Born in Brussels in 1907, Remi had childhood dreams of being a dashing reporter, a foreign correspondent for a national newspaper. When he realised his talents lay in other areas, he turned his hand to illustrating, and he took his more familiar alias when he started illustrating strips for a Belgian Catholic daily newspaper called Le XXe Siècle.
He was made editor of a weekly children's supplement for this paper, which was to be called Le Petit Vingtième, which Hergé decided would contain American-style comic strips. This debuted on November 1, 1928, but its most famous character didn't appear until the following year.
January 10, 1929
Tintin in the Land of the Soviets, a black and white strip that introduced the two central characters of the Tintin series: Tintin, the boy reporter himself, and his faithful dog, Snowy. His canine companion was often used as a wry commentator on the rest of the story, giving a cynical and sardonic viewpoint as opposed to Tintin's enthusiastic optimism.

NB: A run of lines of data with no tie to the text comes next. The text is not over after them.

Relaxed structures: ZrGe

Biaxial strain was applied to ZrGe in the (001) plane. Positive strain is tensile. The atoms and the rest of the lattice relaxed, so that the only stress is the imposed one.

ZrGe (Pnma), -0.75% biaxial strain in the (001) plane, relaxed in r2SCAN (VASP):
{"group": "Pnma", "cell": {"a": 7.047, "b": 3.885, "c": 5.433}, "sites": [["Ge", "4c", 0.0484, 0.25, 0.6511], ["Zr", "4c", 0.1752, 0.25, 0.1295]]}

ZrGe (Pnma), -0.75% biaxial strain in the (001) plane, relaxed in PBEsol (GPAW):
{"group": "Pnma", "cell": {"a": 6.965, "b": 3.861, "c": 5.388}, "sites": [["Ge", "4c", 0.048, 0.25, 0.6518], ["Zr", "4c", 0.1753, 0.25, 0.1299]]}

ZrGe (Pnma), -1.5% biaxial strain in the (001) plane, relaxed in r2SCAN (VASP):
{"group": "Pnma", "cell": {"a": 6.993, "b": 3.855, "c": 5.456}, "sites": [["Ge", "4c", 0.0488, 0.25, 0.6499], ["Zr", "4c", 0.1738, 0.25, 0.1279]]}

ZrGe (Pnma), -1.5% biaxial strain in the (001) plane, relaxed in PBEsol (GPAW):
{"group": "Pnma", "cell": {"a": 6.912, "b": 3.832, "c": 5.412}, "sites": [["Ge", "4c", 0.0483, 0.25, 0.6507], ["Zr", "4c", 0.1739, 0.25, 0.1283]]}

ZrGe (Pnma), -2.25% biaxial strain in the (001) plane, relaxed in r2SCAN (VASP):
{"group": "Pnma", "cell": {"a": 6.94, "b": 3.826, "c": 5.48}, "sites": [["Ge", "4c", 0.049, 0.25, 0.6489], ["Zr", "4c", 0.1726, 0.25, 0.1263]]}

ZrGe (Pnma), -2.25% biaxial strain in the (001) plane, relaxed in PBEsol (GPAW):
{"group": "Pnma", "cell": {"a": 6.86, "b": 3.803, "c": 5.435}, "sites": [["Ge", "4c", 0.0487, 0.25, 0.6497], ["Zr", "4c", 0.1725, 0.25, 0.1268]]}

ZrGe (Pnma), -2.25% biaxial strain in the (001) plane, other dimensions held, relaxed in r2SCAN (VASP):
{"group": "Pnma", "cell": {"a": 6.94, "b": 3.826, "c": 5.41}, "sites": [["Ge", "4c", 0.0485, 0.25, 0.6492], ["Zr", "4c", 0.1736, 0.25, 0.1273]]}

ZrGe (Pnma), -2.25% biaxial strain in the (001) plane, other dimensions held, relaxed in PBEsol (GPAW):
{"group": "Pnma", "cell": {"a": 6.86, "b": 3.803, "c": 5.365}, "sites": [["Ge", "4c", 0.0482, 0.25, 0.6501], ["Zr", "4c", 0.1737, 0.25, 0.1279]]}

Hergé named Snowy (or 'Milou' in the original French) after a girl he had liked at school.
The theme of the story, with Tintin investigating the chaotic state of the USSR, was prompted by the managing editor's suggestion, unlike the next few Tintin adventures. These were much more concerned with subject areas that had fascinated Hergé since boyhood - Africa (Tintin in the Congo), prohibition-era America (Tintin in America) and the mysteries of the Middle East and Egypt (Cigars of the Pharaoh).
1934
The Blue Lotus. This particular story is regarded as among the best early Tintin books, and it represents a shift in direction for Hergé, who introduced a much stronger and more realistic political commentary than in previous adventures. This manifests in overt criticism of the Japanese invasion of Manchuria, and more general criticism of the colonial aspirations and domains of the imperial powers of England and Japan.
Also of note in this book was the introduction of a character called Chang, a young Chinese boy who befriends Tintin. This character was based on a real acquaintance of Hergé called Chang Chong-chen, who was a student of the Academy of Fine Arts in Belgium and who encouraged Hergé to more thoroughly research the countries visited by Tintin.
1940
The Crab with the Golden Claws, in which there is the first appearance of the perennial comic relief of Tintin stories, Captain Haddock.
However, real life was far less whimsical. Hergé found himself creating under the watchful eye of Nazi censors as Tintin moved from Le Petit Vingtième to a newspaper with higher circulation, Le Soir, which had unfortunately become a Nazi propaganda mouthpiece.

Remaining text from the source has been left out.